In this article, we will take a closer look at nonclustered indexes, how SQL uses nonclustered indexes and some of the recommendations for selecting useful nonclustered indexes.

What is a nonclustered index?

A nonclustered index is the second type of index in SQL Server. They have the same b-tree structure as the clustered index (see previous article). Unlike the clustered index nonclustered indexes does not contain the entire data row at the leaf level. Rather, the nonclustered index contains just the columns defined in the index, and a pointer to the actual data row. See figure 1 for a high-level architecture. Assume that the nonclustered index depicted there is based off the clustered index depicted in the previous part.


When the underlying table is a heap (has no clustered index) then the pointer to the data row is the RID, an 8 byte structure comprised of the File ID, Page No and Slot index, i.e. the actual location of the row within the data file.
When the underlying table has a clustered index, the pointer to the actual data row is the clustering key. As mentioned in the previous article, this has important considerations for the selection of a clustering key.
There can be multiple non-clustered indexes on a table. In SQL 2005 and earlier, there was a limit of 249 non-clustered index per table. In SQL 2008, with the introduction of filtered indexes, the limit on indexes has been increased to 999.

Include columns

Columns specified as include columns are stored at the leaf level of the nonclustered index, but not at the intermediate or root levels.
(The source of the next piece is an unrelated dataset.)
Calculated properties

At the PBEsol level, a MgZnO2(11-20) slab [P3m1] (film thickness 8.2 Å) shows a calculated band gap of 1.97 eV. When Mg0.5Zn0.5O (alloy) is measured, the band gap is 4.5 eV (film, metastable solid solution).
Within DFT-HSE06, an IrBi2(001) slab (No. 12) (film 11.4 angstroms in thickness) (remark: doubtful: it includes the strain energy of another functional's geometry) is found to have a surface energy σ of 0.51 J/m². TaMo2 (No. 123) was studied in DFT-r2SCAN, where its volume equals 16.3 A^3/atom. Within DFT (LDA), Rb2ScAlF4Cl4 (I4/mmm) is found to have an enthalpy of formation of -3.05 eV/atom. MnNiS4 (Imma) was studied in DFT-PBEsol (remark: not the ground state), where its enthalpy of formation equals -0.44 eV/atom. Within LAK, Ag4Cu5 (No. 156) is found to have an enthalpy of formation of 0.12 eV/atom. Pb substituting for Sb in Hf2GeSb (R3m) (1 in 13) was studied in DFT-r2SCAN, where its length of lattice vector a equals 3.909 Å, its lattice parameter c equals 20.05 Å, its average distance from the impurity site to the 6 nearest atoms equals 2.969 Å and its lattice volume change on a per-atom basis equals 0.234 %. Within DFT-PBEsol, SmRh2Ge2 (No. 139) is found to have a length of lattice vector a of 4.117 Å, a lattice parameter c of 10.46 Å, a ρ of 9.392 g/cm^3, a mean NN distance of 2.587 Å and a closest atom–atom distance of 2.436 Å. When it is measured, a = 4.125, c = 10.305 Å (CeAl2Ga2 type). Within MACE-MPA-0 (machine-learned potential), Hf2ZrC2N (No. 156) is found to have a bulk modulus of 272 GPa. Si incorporated on the Sb sublattice (site 3 of 7) in In2Ga2Al3Sb7 (No. 1) (1/14 substitution) was studied in DFT-r2SCAN, where its length of lattice vector a equals 4.372 Å, its length of lattice vector b equals 7.619 Å, its lattice parameter c equals 13.32 Å, its average distance from the impurity site to the 4 nearest atoms equals 2.484 Å and its lattice volume change on a per-atom basis equals -1.893 %. The (11-20) surface of Y2ScN3 (P-3m1) (8.4 Å film) was studied in r²SCAN+SOC, where its conduction band minimum below the vacuum level equals 2.39 eV. Within DFT-r2SCAN, Zr incorporated on the Hf sublattice in HfPd2Ag (No. 123) (1/8 substitution) is found to have a substitution energy E_sub of 0.11 eV. Within DFT-HSE06, Cd3Mg3Se5Te (No. 8) is found to have a volume of 28.7 A^3/atom. Neutral antisite Mg on the In sublattice (site 2 of 2) in MgIn2VO6 (No. 146) (40-atom supercell, elemental reference states) was studied in N12 (remark: doubtful: it includes the strain energy of another functional's geometry), where its formation energy equals -2.45 eV. Y4InS3 (No. 139) was studied in DFT-PBEsol, where its enthalpy of formation equals -1.67 eV/atom. Within DFT (LDA), a film, in (001) orientation, of Ti2Rh3 (thickness ≈ 8 Å, Ir substituted for the outermost Rh) is found to have a WF of 4.95 eV. Within DFT-r2SCAN, a Mg4La2AuAg(110) slab (No. 38) (film 4.0 angstroms in thickness) is found to have a surface energy σ of 0.95 J/m². VMo3Ge8 (No. 71) was studied in mBEEF (remark: doubtful: it includes the strain energy of another functional's geometry), where its enthalpy of formation equals -0.19 eV/atom. a CaZrP2(11-20) slab (No. 160) (film 9.4 angstroms in thickness) was studied in DFT (LDA) (remark: doubtful: it includes the strain energy of another functional's geometry), where its surface energy σ equals 1.34 J/m². A neutral Zn-on-Co antisite in YCo2Zn10 (C2/m) (26-atom cell, from the pure elements) was studied in DFT-r2SCAN, where its formation energy equals 0.00 eV. Within r²SCAN-L, Ru incorporated on the In sublattice in CuAu-ordered CuInS2 (1/8 substitution) (remark: doubtful: it includes the strain energy of another functional's geometry) is found to have a substitution energy E_sub of 2.18 eV. Mn2Au4Pd3 (No. 12) was studied in DFT-HSE06 (remark: not the ground state), where its magnetization M equals 1.04 μB/atom. Within BEEF-vdW, Nb2W6Mo3 (No. 12) is found to have a density of states within about 0.4 eV of the Fermi energy of 0.502 states/eV per atom. A neutral Sc vacancy (site 1 of 2) in ScInGaN3 (No. 156) (36-atom supercell, elemental reference states) was studied in r²SCAN+D3(BJ), where its formation energy equals 10.33 eV. A film, in (110) orientation, of Sr4Mg3Ag (about 11 Å thick, orientation given in the ordered crystal's axes, with calcium in place of the outermost strontium) was studied in DFT-HSE06, where its density of states within about 0.2 eV of the Fermi energy equals 0.733 states/eV per atom. Within TM, Hf6NiPd5Ga6 (No. 174) (middle dopant–dopant configuration) is found to have a density of states within about 0.4 eV of the Fermi energy of 0.431 states/eV per atom. Within DFT-r2SCAN, a neutral Ga vacancy (site 4 of 7) in InGa7As3Sb5 (No. 6) (32-atom supercell, elemental reference states) is found to have a formation energy of 2.19 eV. A sheet of W2N3 (P63/mmc) (1 layer) was studied in rVV10, where its cleavage energy equals 0.61 J/m². Cu4Ga3AlSe8 (No. 1) was studied in DFT-HSE06, where its theoretical widest DOS gap near the Fermi level EF equals 1.567 eV and its theoretical ε(lowest unoccupied) − ε(highest occupied) equals 1.567 eV. RhAsP (No. 14) was studied in DFT-r2SCAN, where its length of lattice vector a equals 5.941 Å, its length of lattice vector b equals 5.948 Å, its lattice parameter c equals 5.997 Å, its ρ equals 7.099 g/cm^3, its mean NN distance equals 2.332 Å and its conventional unit cell angle β equals 112.8 deg. A neutral Hg vacancy in Cd2HgO3 (No. 8) (supercell size: 30 atoms) was studied in DFT-HSE06, where its theoretical ε(lowest unoccupied) − ε(highest occupied) equals 0.193 eV, its M_tot per cell equals 2 Bohr magnetons and its largest local magnetic moment (spin contribution) equals 0.708 Bohr magnetons. Within MGGAC, the (100) surface of FePdP (P4/nmm) (5.4 Å film) is found to have a WF of 4.92 eV. Within DFT-r2SCAN, the (0001) surface of BaMn3As3 (P63/m) (6.1 Å film) (remark: doubtful) is found to have an IP of 4.28 eV.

They are not part of the index key and do not count towards the 16 column/900 byte limit on indexes. Any data type other than the old LOB types (TEXT, NTEXT, IMAGE) are allowed for include columns, although columns defined as varbinary(MAX) Filestream are not permitted as include columns. The ability to specify include columns was added in SQL 2005.
Include columns are useful in that they are columns available in the index but not contributing to the size of the index key hence they make it easier to create covering indexes (see next section) than could be done without them.
Typically columns that appear only in the select clause of a query and not within the WHERE, FROM or GROUP BY are candidates for INCLUDE columns.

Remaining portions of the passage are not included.